According to the passage on access to information reform, who should ideally be responsible for developing a package of reform proposals?
[[ Excerpted passage, beginning ]]
I have urged from the beginning that the government bring the reform exercise out of the back rooms. Ideally, in my view, the development of a package of reform proposals should be the responsibility of a parliamentary committee. In that way, proposals for reform can be judged by proper public debate, instead of the proposals coming out of the back rooms, including my back room. With all due respect, as lawyers say, I must tell you of my worry that reform of the access law born of the present insider process and confined to that process may not result in a strengthened right to know for Canadian citizens.
One of the things that has amused me since I became Information Commissioner has been the profound change in attitude about access to information that occurs with highly placed insiders when they become highly placed outsiders, when they retire and lose contact with all of the flow of inside information. When they find themselves on the outside, they begin to understand the virtues of the access to information law because they can't get what they used to get. They have to use the access to information law to get what they would like to have, and they now begin to see the differences in perspective that came when they were a deputy minister or a minister, or what have you, and when they are “ex”. When they are “ex”, they are citizens like all of us and they have to use the access act. They become very strong supporters of the access act. It's a change of perspective.
My point is simply to make a plea to find some way to make this reform process into one that includes a multitude of perspectives, because we have to satisfy the population and we have to make sure that what we come up with is going to be better than what we have. From my discussions I've learned that there is within the system a nostalgia for the days when the Access to Information Act wasn't there, when secrecy could manage information. And we still see signs of that even today. Within the federal bureaucracy there is a wind of hostility that blows against access. There is disfavour born of indignation against perceived waste in times of thrift, of valuable resources in responding to access requests. Special hostility is reserved for those who make multiple requests and for those who use the information acquired for commercial gain. There are even rumours that access requesters have the avowed purpose of bringing departments to their knees through abusive, frivolous, or vexatious use of the access law. And there's a widespread belief that the costs of administering the access law are excessive, out of control, and users don't pay their fair share of costs.
[[ Excerpted passage, end ]]
[[ Data listing, beginning ]]
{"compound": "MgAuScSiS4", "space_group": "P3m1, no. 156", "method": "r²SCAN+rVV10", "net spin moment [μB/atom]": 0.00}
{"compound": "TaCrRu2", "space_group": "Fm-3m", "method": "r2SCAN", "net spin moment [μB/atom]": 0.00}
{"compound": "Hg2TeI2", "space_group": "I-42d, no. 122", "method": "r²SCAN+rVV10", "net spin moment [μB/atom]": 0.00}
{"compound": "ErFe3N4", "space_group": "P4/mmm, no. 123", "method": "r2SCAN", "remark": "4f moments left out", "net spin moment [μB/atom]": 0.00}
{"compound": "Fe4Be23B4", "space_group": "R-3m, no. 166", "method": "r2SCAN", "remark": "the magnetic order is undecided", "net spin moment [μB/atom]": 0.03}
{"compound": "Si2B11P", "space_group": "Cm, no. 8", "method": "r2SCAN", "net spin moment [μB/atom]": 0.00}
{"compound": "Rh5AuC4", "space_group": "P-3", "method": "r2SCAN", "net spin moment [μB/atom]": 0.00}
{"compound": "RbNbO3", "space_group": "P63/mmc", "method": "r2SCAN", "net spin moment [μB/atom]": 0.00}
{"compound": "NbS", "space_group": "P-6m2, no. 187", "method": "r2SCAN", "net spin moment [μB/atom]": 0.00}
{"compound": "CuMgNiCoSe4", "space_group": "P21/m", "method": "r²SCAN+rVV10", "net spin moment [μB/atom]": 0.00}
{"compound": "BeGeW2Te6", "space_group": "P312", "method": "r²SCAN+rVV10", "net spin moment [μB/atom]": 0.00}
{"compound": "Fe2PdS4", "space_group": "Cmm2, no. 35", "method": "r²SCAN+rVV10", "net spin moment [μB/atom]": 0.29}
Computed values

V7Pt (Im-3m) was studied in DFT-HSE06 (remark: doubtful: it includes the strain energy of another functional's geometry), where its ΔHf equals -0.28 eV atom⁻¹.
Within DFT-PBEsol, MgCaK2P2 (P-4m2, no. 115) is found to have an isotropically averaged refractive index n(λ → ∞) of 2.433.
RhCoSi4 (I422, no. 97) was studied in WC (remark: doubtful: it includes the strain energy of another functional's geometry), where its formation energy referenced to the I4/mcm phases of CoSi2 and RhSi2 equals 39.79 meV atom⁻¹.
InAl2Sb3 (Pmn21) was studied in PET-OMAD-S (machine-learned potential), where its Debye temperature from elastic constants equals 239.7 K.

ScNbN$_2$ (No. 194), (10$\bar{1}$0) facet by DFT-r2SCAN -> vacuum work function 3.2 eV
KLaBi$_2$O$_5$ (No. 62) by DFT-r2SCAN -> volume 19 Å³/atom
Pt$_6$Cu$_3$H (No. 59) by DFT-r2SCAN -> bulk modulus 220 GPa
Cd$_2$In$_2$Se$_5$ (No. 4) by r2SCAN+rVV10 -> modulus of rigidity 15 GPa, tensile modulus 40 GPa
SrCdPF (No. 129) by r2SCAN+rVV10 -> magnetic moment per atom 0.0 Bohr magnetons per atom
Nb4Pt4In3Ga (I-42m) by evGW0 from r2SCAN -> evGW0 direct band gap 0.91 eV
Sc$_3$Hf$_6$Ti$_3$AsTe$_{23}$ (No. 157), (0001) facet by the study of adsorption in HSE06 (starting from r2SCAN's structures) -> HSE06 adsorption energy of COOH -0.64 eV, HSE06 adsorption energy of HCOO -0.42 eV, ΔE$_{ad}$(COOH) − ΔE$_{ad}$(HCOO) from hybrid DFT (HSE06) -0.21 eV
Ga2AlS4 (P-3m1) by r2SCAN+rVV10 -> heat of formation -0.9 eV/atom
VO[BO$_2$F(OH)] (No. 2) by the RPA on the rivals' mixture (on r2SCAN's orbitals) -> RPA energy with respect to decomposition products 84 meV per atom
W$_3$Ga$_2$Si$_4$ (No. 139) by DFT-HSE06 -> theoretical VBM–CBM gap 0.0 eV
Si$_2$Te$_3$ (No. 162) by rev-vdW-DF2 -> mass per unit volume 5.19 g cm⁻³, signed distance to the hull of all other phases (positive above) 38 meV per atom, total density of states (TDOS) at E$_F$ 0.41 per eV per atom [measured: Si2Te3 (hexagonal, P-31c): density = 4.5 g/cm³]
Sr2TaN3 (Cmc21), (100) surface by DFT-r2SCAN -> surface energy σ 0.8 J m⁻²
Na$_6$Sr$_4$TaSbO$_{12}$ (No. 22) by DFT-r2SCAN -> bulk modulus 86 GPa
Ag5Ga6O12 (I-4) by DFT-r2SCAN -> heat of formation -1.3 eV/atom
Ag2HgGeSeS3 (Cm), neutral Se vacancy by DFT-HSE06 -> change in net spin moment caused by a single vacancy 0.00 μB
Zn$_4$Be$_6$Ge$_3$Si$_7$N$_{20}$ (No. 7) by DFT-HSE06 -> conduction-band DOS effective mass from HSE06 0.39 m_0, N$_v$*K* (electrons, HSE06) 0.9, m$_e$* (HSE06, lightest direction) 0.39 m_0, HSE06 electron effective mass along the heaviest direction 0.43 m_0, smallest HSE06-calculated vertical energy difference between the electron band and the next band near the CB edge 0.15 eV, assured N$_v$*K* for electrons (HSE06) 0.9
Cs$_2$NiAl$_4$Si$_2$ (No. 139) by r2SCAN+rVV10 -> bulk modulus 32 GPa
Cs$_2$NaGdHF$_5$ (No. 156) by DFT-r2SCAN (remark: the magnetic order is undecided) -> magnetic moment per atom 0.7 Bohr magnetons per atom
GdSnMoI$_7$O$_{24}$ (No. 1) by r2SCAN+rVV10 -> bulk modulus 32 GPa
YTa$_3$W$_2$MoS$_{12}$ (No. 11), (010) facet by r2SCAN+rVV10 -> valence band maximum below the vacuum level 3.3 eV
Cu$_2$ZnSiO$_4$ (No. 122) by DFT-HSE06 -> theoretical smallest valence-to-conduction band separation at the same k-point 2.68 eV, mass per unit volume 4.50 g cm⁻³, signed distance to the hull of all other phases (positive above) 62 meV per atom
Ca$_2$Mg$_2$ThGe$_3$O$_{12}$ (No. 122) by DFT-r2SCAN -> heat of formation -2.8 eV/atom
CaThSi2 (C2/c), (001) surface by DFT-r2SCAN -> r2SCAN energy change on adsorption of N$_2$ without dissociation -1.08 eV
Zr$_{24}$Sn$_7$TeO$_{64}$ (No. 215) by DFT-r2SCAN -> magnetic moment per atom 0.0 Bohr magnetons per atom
[[ Data listing, end ]]
Answer to the problem
A parliamentary committee.